| Work task |
Below are some records. Return exactly the lines from the one containing "Calculations on PbGe" through the one containing "Calculations on PZT", both included, and only those.
+++ Data for the task +++
With PBE+U, we obtain for Li₃Cd₂VO₆ [C2/m] a volume per atom of 11 A^3/atom.
With SevenNet-0 (machine-learned potential), we obtain for Pt10GaAlP2 [Pmmm] (+1.5% uniaxial strain along [100]) a volume per atom of 15 A^3/atom.
Experimentally, CoSb3 (Im-3) has a volume of 23.05 Å³/atom (diffraction). With PET-OMat-S (machine-learned potential), we obtain for skutterudite cobalt triantimonide a volume per atom of 24 A^3/atom.
With r2SCAN, we obtain for K₄ZnSb₂ [C222₁] a volume per atom of 39 A^3/atom.
With PBE, we obtain for FeNi₅ [P-3m1] (at p = 6 GPa) a volume per atom of 11 A^3/atom.
With PBEsol, we obtain for NaAgCl₂ [P4/mmm] (+2.4% isotropic strain within the (110) plane) a volume per atom of 21 A^3/atom.
With LAK, we obtain for TiW₂NbC₄ [Pmm2] (at p = 15 GPa) a volume per atom of 11 A^3/atom.
Calculations on Zr₂CN [Pnma] with r2SCAN yield a volume per atom of 13 A^3/atom.
With PBEsol, we obtain for Co₄HfZrSi₄ [C2/m] a volume per atom of 13 A^3/atom.
Calculations on Ga₂AlN₃ [Cmc2₁] (-1.6% isotropic strain within the (001) plane) with MACE-MPA-0 (machine-learned potential) yield a volume per atom of 11 A^3/atom.
Calculations on WMo [Imma] ([010] axis strained uniaxially by +2.4%) with PBEsol yield a volume per atom of 16 A^3/atom.
With PET-OMat-S (machine-learned potential), we obtain for Ag₃Cu₃Sn₂ [Amm2] (-0.8% isotropic strain within the (001) plane) a volume per atom of 17 A^3/atom.
With LDA, we obtain for PdNi [R-3m] a volume per atom of 12 A^3/atom.
Calculations on B₅AlN₆ [R3] ([0001] axis strained uniaxially by +1%) with GFN1-xTB (tight binding) yield a volume per atom of 7 A^3/atom.
With SevenNet-0 (machine-learned potential), we obtain for InGaPAs [I212121] (-0.5% uniaxial strain along [010]) a volume per atom of 25 A^3/atom.
Measurements on VO2 (P21/c) find a volume of 9.79 Å³/atom (diffraction). With PBE, we obtain for vanadium dioxide [Fm-3m] a volume per atom of 9 A^3/atom.
As measured, unstrained La3Tl (Pm-3m) has a volume of 33.75 Å³/atom (diffraction). With PBEsol, we obtain for La₃Tl [Pm-3m] (+1.5% isotropic strain within the (001) plane) a volume per atom of 31 A^3/atom.
Calculations on Ta₃NbN₄O₄ [Cm] with r2SCAN yield a volume per atom of 14 A^3/atom.
Measurements on LaScO3 (Pnma) find a volume of 13.31 Å³/atom (diffraction). With PBE, we obtain for lanthanum scandate [C2/m] a volume per atom of 14 A^3/atom.
When unstrained BaFI (P4/nmm) is measured, the volume is 28.74 Å³/atom (diffraction). Calculations on matlockite-type BaFI ([110] axis strained uniaxially by -0.75%) with PBE+D3(BJ) yield a volume per atom of 29 A^3/atom.
In the lab, Ni2CuSn (Fm-3m) shows a volume of 13.05 Å³/atom (diffraction). Calculations on Ni₂CuSn [F-43m] with MACE-MPA-0 (machine-learned potential) yield a volume per atom of 13 A^3/atom.
Calculations on InGa₂N₃ [Cm] (-3% isotropic strain within the (001) plane) with PET-OMAD-S (machine-learned potential) yield a volume per atom of 12 A^3/atom.
Calculations on PbGe [P6₃/mmc] with PW91 yield a volume per atom of 27 A^3/atom.
With EAM (force field), we obtain for TaTi₂Al₆ [C222] a volume per atom of 18 A^3/atom.
With r2SCAN+rVV10, we obtain for Ge4Se3Te [Pm] (-3.6% biaxial strain in the (001) plane) a volume per atom of 24 A^3/atom.
With PET-OMAD-S (machine-learned potential), we obtain for Hf3ZrO8 [Amm2] a volume per atom of 11 A^3/atom.
Calculations on PZT 50/50 [Amm2] with PBE yield a volume per atom of 14 A^3/atom.
With MACE-MPA-0 (machine-learned potential), we obtain for TiVWGe₆ [P2] ([010] axis strained uniaxially by -1.2%) a volume per atom of 15 A^3/atom.
In experiments on Cs2LiInCl6 (R-3m), the volume is 28.02 Å³/atom (diffraction). Calculations on Cs₂LiInCl₆ [P4/mmm] with PBEsol yield a volume per atom of 28 A^3/atom.
With SevenNet-0 (machine-learned potential), we obtain for NiHgPb₄ [I422] a volume per atom of 26 A^3/atom.
With PBEsol, we obtain for inverse spinel magnesium indium oxide [Imma] a volume per atom of 13 A^3/atom.
Measurements on BiSe (Fm-3m) at ambient pressure find a volume of 26.87 Å³/atom (diffraction). Calculations on bismuth monoselenide [Fm-3m] (at p = 1 GPa) with rSCAN yield a volume per atom of 28 A^3/atom.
+++
| Output below |
Calculations on PbGe [P6₃/mmc] with PW91 yield a volume per atom of 27 A^3/atom.
With EAM (force field), we obtain for TaTi₂Al₆ [C222] a volume per atom of 18 A^3/atom.
With r2SCAN+rVV10, we obtain for Ge4Se3Te [Pm] (-3.6% biaxial strain in the (001) plane) a volume per atom of 24 A^3/atom.
With PET-OMAD-S (machine-learned potential), we obtain for Hf3ZrO8 [Amm2] a volume per atom of 11 A^3/atom.
Calculations on PZT 50/50 [Amm2] with PBE yield a volume per atom of 14 A^3/atom.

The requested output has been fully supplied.